WORK REQUIRED: Output, word for word, the lines of this listing that fall between the line with "AM05 results" and the line with "mass: 3.244 m_0", counting both of those lines, and no others.

*** Opening RECORDS ***

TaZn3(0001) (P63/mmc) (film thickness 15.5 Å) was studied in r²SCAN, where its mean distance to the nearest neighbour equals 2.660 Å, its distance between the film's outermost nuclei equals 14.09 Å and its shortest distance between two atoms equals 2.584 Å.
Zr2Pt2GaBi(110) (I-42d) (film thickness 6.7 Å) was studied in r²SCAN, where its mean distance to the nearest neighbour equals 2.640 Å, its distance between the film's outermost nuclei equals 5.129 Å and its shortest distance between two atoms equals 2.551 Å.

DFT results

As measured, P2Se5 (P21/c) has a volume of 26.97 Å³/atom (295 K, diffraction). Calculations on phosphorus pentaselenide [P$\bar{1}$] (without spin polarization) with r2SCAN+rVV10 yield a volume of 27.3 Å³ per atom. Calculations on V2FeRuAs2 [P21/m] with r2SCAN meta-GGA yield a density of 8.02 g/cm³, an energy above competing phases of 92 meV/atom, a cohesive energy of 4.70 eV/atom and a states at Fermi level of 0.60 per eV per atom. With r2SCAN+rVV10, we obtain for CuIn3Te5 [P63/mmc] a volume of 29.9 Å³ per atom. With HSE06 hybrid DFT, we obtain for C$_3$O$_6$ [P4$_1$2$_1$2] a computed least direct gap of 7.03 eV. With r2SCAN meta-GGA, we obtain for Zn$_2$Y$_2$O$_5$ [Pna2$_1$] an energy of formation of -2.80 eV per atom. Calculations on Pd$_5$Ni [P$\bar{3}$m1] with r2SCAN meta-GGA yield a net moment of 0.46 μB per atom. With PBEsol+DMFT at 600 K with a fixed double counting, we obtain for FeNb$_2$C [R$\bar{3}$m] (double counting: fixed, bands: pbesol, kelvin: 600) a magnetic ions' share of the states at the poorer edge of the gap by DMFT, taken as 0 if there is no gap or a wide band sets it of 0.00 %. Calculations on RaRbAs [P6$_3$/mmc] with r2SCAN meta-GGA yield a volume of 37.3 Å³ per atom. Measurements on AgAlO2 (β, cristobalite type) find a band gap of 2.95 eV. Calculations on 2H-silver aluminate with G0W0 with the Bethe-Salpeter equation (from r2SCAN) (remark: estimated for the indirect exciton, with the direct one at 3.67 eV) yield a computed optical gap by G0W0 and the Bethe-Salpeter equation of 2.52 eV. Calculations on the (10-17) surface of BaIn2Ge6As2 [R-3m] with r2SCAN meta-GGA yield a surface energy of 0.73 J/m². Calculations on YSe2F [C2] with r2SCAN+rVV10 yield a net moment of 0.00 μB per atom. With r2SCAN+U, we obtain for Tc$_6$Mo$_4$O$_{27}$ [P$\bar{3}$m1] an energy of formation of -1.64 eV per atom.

*** Closing RECORDS ***
*** Opening RECORDS ***

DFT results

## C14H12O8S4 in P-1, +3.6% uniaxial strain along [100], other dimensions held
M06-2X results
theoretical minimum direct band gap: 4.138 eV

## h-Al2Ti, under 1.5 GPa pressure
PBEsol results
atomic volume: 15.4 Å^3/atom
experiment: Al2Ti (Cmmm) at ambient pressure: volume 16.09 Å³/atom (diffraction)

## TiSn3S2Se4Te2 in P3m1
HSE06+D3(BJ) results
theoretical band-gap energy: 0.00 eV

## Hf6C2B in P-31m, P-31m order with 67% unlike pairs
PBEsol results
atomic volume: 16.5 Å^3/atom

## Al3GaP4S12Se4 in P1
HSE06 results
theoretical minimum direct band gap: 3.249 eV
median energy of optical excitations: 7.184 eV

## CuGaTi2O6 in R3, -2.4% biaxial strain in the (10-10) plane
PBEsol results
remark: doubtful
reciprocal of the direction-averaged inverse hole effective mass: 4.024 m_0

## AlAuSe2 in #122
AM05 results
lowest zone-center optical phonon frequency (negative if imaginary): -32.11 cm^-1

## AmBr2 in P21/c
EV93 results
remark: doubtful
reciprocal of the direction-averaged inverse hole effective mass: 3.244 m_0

*** Closing RECORDS ***

WRITTEN RESPONSE:
AM05 results
lowest zone-center optical phonon frequency (negative if imaginary): -32.11 cm^-1

## AmBr2 in P21/c
EV93 results
remark: doubtful
reciprocal of the direction-averaged inverse hole effective mass: 3.244 m_0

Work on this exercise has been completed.